# Problem 7 (Catalan Algebras)

I’m working on problem 7, and I must be doing something wrong, because when I try to work out some low dimensional examples, I don’t get catalan numbers.  Takning $n=1$, we get the empty set, (a zero dimensional basis, while $C_1=1$,) and for $n=2$ we get the basis $\{e_1\}$.  But as far as I reason, $n=3$ gives $\{e_1, e_2, e_1e_2\}$, $(e_2e_1=e_1e_2)$.  For $n=4$ we get $\{e_1, e_2, e_3, e_1e_2, e_1e_3, e_2e_1, e_2e_3, e_3e_2, e_1e_2e_3, e_1e_3e_2, e_2e_1e_3, e_3e_2e_1, e_3e_2e_3, \ldots\}$.  This may not be an exhaustive list, but it I don’t think it contains any equivalent elements, and it certainly has more than 5 elements.  If anyone has looked at this problem and wants to give me some advice, I’d appreciate it.  Thanks,

-Zach

1. Michael J

Be careful about the relations. The relation \$e_i e_j = e_j e_i\$ only applies if \$i\$ and \$j\$ differ by more than one place. If they are one place apart, then you have to use the third line. So for \$n=2\$, you have \$e_1^2 = e_1, e_2^2 = 2, e_1 e_2 e_1 = q e_1, e_2 e_1 e_2 = q e_2\$. You should now be able to find a basis here with \$C_3 = 5\$ elements. Hope that gets you back on track. 🙂

2. I think I was pretty careful about this, but let’s double check for $n=3$. The third Catalan number is 5. Using the notation 1, 2, for our basis elements, and just listing all possible combinations of one or two elements, we have, before relations are applied,

1, 2, 11, 12, 21, 22

Our second relation does not apply, since all elements have adjacent indices, so using rule 1, we eliminate 11 and 22, so our list becomes

1, 2, 12, 21 (so yes, I made an error earlier by eliminating 21.)

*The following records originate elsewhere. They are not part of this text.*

Formula	Space group	Case	observed	Theory	Remark	Result
Ga3AlAs2Sb2	Cm	-	-	SevenNet-0 (machine-learned potential)	-	bulk modulus 49 GPa
CdCoBr4	-	sheet	-	r2SCAN	-	electron affinity 5.27 eV
NbSSe	P6̄m2, no. 187	-0.75% biaxial strain in the (0001) plane	-	PBE+D3(BJ)	-	strain normal to the (0001) plane 0.313 %
gallium phosphide (GaP)	R3̄m, no. 166	-0.5% biaxial strain in the (11-20) plane	-	MACE-MPA-0+D3(BJ) (machine-learned potential)	-	energy relative to the unstrained cell 0.543 meV/atom; mean in-plane stress, positive in tension -0.851 GPa
PdNiGe₂	Pmn2₁, no. 31	-1.2% uniaxial strain along [010]	-	PBEsol	-	volume 14.5 Å³ per atom
MgCd₂ZnSe₄	I4̄, no. 82	+2.4% biaxial strain in the (001) plane, other dimensions held	-	WC	-	hole mass (harmonic mean over directions) 0.243 m_e
TiCoGa₅	P4/mmm, no. 123	at 12 GPa	-	CHGNet 0.3.0 (machine-learned potential)	-	volume 14.0 Å³ per atom
MoSnS4	-	sheet	-	LDA	doubtful: it includes the strain energy of another functional's geometry	formation energy -0.49 eV per atom
tetragonal rutile tin dioxide	-	+3% uniaxial strain along [001]	-	MS2	-	lowest optical phonon at the zone centre (negative if imaginary) 117.5 cm⁻¹
Al4As3P	P-43m	-	-	r2SCAN	-	formation energy -0.66 eV per atom
quartz (silica)	P3₂21, no. 154	+3.6% biaxial strain in the (0001) plane	unstrained SiO2 (P3121): volume 12.56 Å³/atom (diffraction)	PET-OMat-S (machine-learned potential)	-	volume 14.1 Å³ per atom
chromium ditelluride (CrTe₂)	-	2D sheet, +1% uniaxial strain in its plane, at right angles to a shortest lattice vector	-	PBE	-	density of states within about 0.2 eV of the Fermi level 0.550 states/eV per atom; spin polarisation near the Fermi level 64.45 %; largest spin moment on one atom 2.895 μB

## a-InGaZnO₄ (cooling rate 270 K/ps), O atom (bonded to 1 In and 2 Ga; 2.44 Å from the defect) at an O vacancy holding one H (charge -1; as H on metal; the missing O was bonded to 1 In, 1 Ga and 1 Zn; nearest metals Zn at 1.5 Å, Ga at 2.0 Å, In at 2.8 Å, In at 3.2 Å and Ga at 3.3 Å)
HSE06 on r2SCAN geometries results
remark: such values missed their lab check; a learned potential made the glass; it may ionize in a larger cell; metals trap two of the electrons, and in HSE06 such forms are almost never as stable as charge +1
electric quadrupole coupling constant C_Q of the O-17 nucleus: 5.62 MHz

crystal & symmetry & theory & remark & result \\
\hline
Li2YScC2 & R3m & r²SCAN & - & signed distance to the hull of all other phases (positive above) 72 meV/atom \\
Re4Ta7B4 & Immm & r²SCAN & - & signed distance to the hull of all other phases (positive above) -1 meV/atom \\
MnCrSi4 & C222 & r²SCAN & - & signed distance to the hull of all other phases (positive above) 68 meV/atom; density of states at the Fermi energy 0.14 per eV per atom \\
RuPo2 & Pnnm & r²SCAN & with spin-orbit coupling & signed distance to the hull of all other phases (positive above) 65 meV/atom \\
Al6Zn8Cu3Ca2 & P-1 & r²SCAN & - & signed distance to the hull of all other phases (positive above) 7 meV/atom; density of states at the Fermi energy 0.20 per eV per atom \\
MgZnAs2 & Pca21 & r²SCAN+rVV10 & - & signed distance to the hull of all other phases (positive above) 77 meV/atom \\
TiMnBi2O6 & Pc & r²SCAN+U & with spin-orbit coupling & signed distance to the hull of all other phases (positive above) 34 meV/atom \\
Ta3SeS8 & P21/m & vdW-DF-cx & - & signed distance to the hull of all other phases (positive above) 33 meV/atom; density of states at the Fermi energy 0.24 per eV per atom \\
AlNi3Hf3GeAs & C2221 & r²SCAN & with spin-orbit coupling & signed distance to the hull of all other phases (positive above) 42 meV/atom \\
Au4Sn & R-3m & r²SCAN+rVV10 & with spin-orbit coupling & signed distance to the hull of all other phases (positive above) 117 meV/atom \\
ScMgRuH6 & F-43m & r²SCAN & - & signed distance to the hull of all other phases (positive above) 47 meV/atom; density of states at the Fermi energy 0.32 per eV per atom \\
LuScBr4Cl2 & C2/m & r²SCAN+rVV10 & - & signed distance to the hull of all other phases (positive above) 30 meV/atom \\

Within r²SCAN+rVV10, NiAl(110) [Pm-3m] grown on AgAlTe2(110) [I-42d] (remark: this method failed a lab check: work of separation) is found to have an interfacial work of separation of 1.21 J/m^2.
Within r2SCAN, HfSi2 on Ge(110) is found to have an energy per unit interface area of 0.84 J/m^2.
Within r²SCAN+rVV10, TiSb2(112) [I4/mcm] grown on RbSmS2(10-14) [R-3m] is found to have a shortest distance across the interface of 2.41 Å and an interface dipole Δ of 1.10 eV.
YOF(0001) [R-3m] grown on ScAl3N4(010) [Cm] [wurtzite (11-20)] was studied in r²SCAN+rVV10, where its interfacial work of separation equals 0.90 J/m^2, its shortest distance across the interface equals 1.77 Å and its interface dipole Δ equals -0.88 eV.
Within r2SCAN, a film of YH2 on GaN(000-1) is found to have an energy per unit interface area of 0.37 J/m^2.
Si3N4(10-10) [P31c] grown on BN(110) [F-43m] was studied in r²SCAN+rVV10, where its interfacial work of separation equals 1.41 J/m^2, its shortest distance across the interface equals 1.49 Å and its interface dipole Δ equals 0.76 eV.
a crystalline Nb3Os gate electrode on ZrO2 was studied in r²SCAN with HSE06 band edges (remark: a learned potential made the glass; doubtful), where its p-type barrier height equals 4.019 eV.
Within a dielectric-dependent hybrid + spin-orbit coupling, KTaO3/Ba0.5Sr0.5TiO3 on NaTaO3(001) is found to have a valence band offset ΔE_v (positive if lower in Ba0.5Sr0.5TiO3) of -0.583 eV, a calculated bandgap of KTaO3 of 3.869 eV and a calculated bandgap of Ba0.5Sr0.5TiO3 of 3.300 eV.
* ZnGeF6 (zinc fluorogermanate) in P-31c: PET-MAD-S 1.6 (machine-learned potential) volume 11.4 Å^3/atom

Simulation summary

According to vdW-DF-cx, the (110) face of Sc2HfIr3 (P4/mmm, no. 123) (6.6 Å slab) (remark: doubtful: it includes the strain energy of another functional's geometry) has a surface energy of 2.37 J/m².
At the PET-MAD-S 1.6 (machine-learned potential) level, the (010) face of aluminum antimonide (Cm, no. 8) (6.4 Å slab) shows a surface energy of 0.27 J/m².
Simulation summary

Compound, Space group, Theory, Result
LuIr₃Be₂, #191, "a learned potential, harmonic, on a structure that the potential relaxed and DFT didn't", "frequency of the softest zone-centre optic mode with a machine-learning interatomic potential (negative when imaginary) 55 cm^-1; maximum phonon frequency at Γ from a machine-learned interatomic potential (no NAC) 674 cm^-1; lowest cell-doubling zone-boundary phonon frequency (MLIP, imaginary modes shown as negative) -63 cm^-1; wavenumber of the largest imaginary mode from a machine-learned force field (written as negative, 0 if absent) -63 cm^-1; highest phonon frequency from a machine-learned interatomic potential 702 cm^-1"
Rh₃Se₈, #148, DFT (r2SCAN), magnetization M 0.00 Bohr magnetons per atom
CaBiO₂I, #107, DFT (r2SCAN), ε∞ (r2SCAN) 5.12
Rb₂Cu₂SnTe₄, #42, hybrid DFT (HSE06), computed band gap 1.13 eV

Now, as for any possibility of a three element string, the only cases are of the form 1xx and 2xx. If I start a string 1xx, then if I extend to 11x, rule 1 reduces me to the two element string 1x, so I must extend as 12x. Now, if I complete the string 122, rule 1 again reduces this to a two element string, so I complete as 121, which becomes q1 by rule 3. Since q is non-zero in the field, the span of q1 is not distinct from the span of 1. The string beginning 2xx is symmetric. So our basis in the $n=3$ case is

1, 2, 12, 21

Still, we don’t have 5 basis elements.

3. Karen Walters

Don’t we have to have a “1” Isn’t that what A1 and A2 are?

4. Brian Cruz

Ditto what karen says. The case of $A_4$ which has three generators has the following 14 basis vectors:

one
1, 2, 3, 21, 32, 321
12, 23, 13, 132, 213, 2132
123

5. @Karen
When you say “1”, do you mean $e_1$ or a multiplicative unit? If we include the unit as a basis element, doesn’t that throw off Brian’s count for $A_4$?

6. Duquec

The object you are dealing with is called a Temperley-Lieb algebra.

Since I was also confused as to how to get the right number of basis elements, I decided to look up this algebra. I haven’t found anything yet.

7. So how do you guys solved it? Here in Bogotá we managed to write a bijection with dyck paths. What did you try?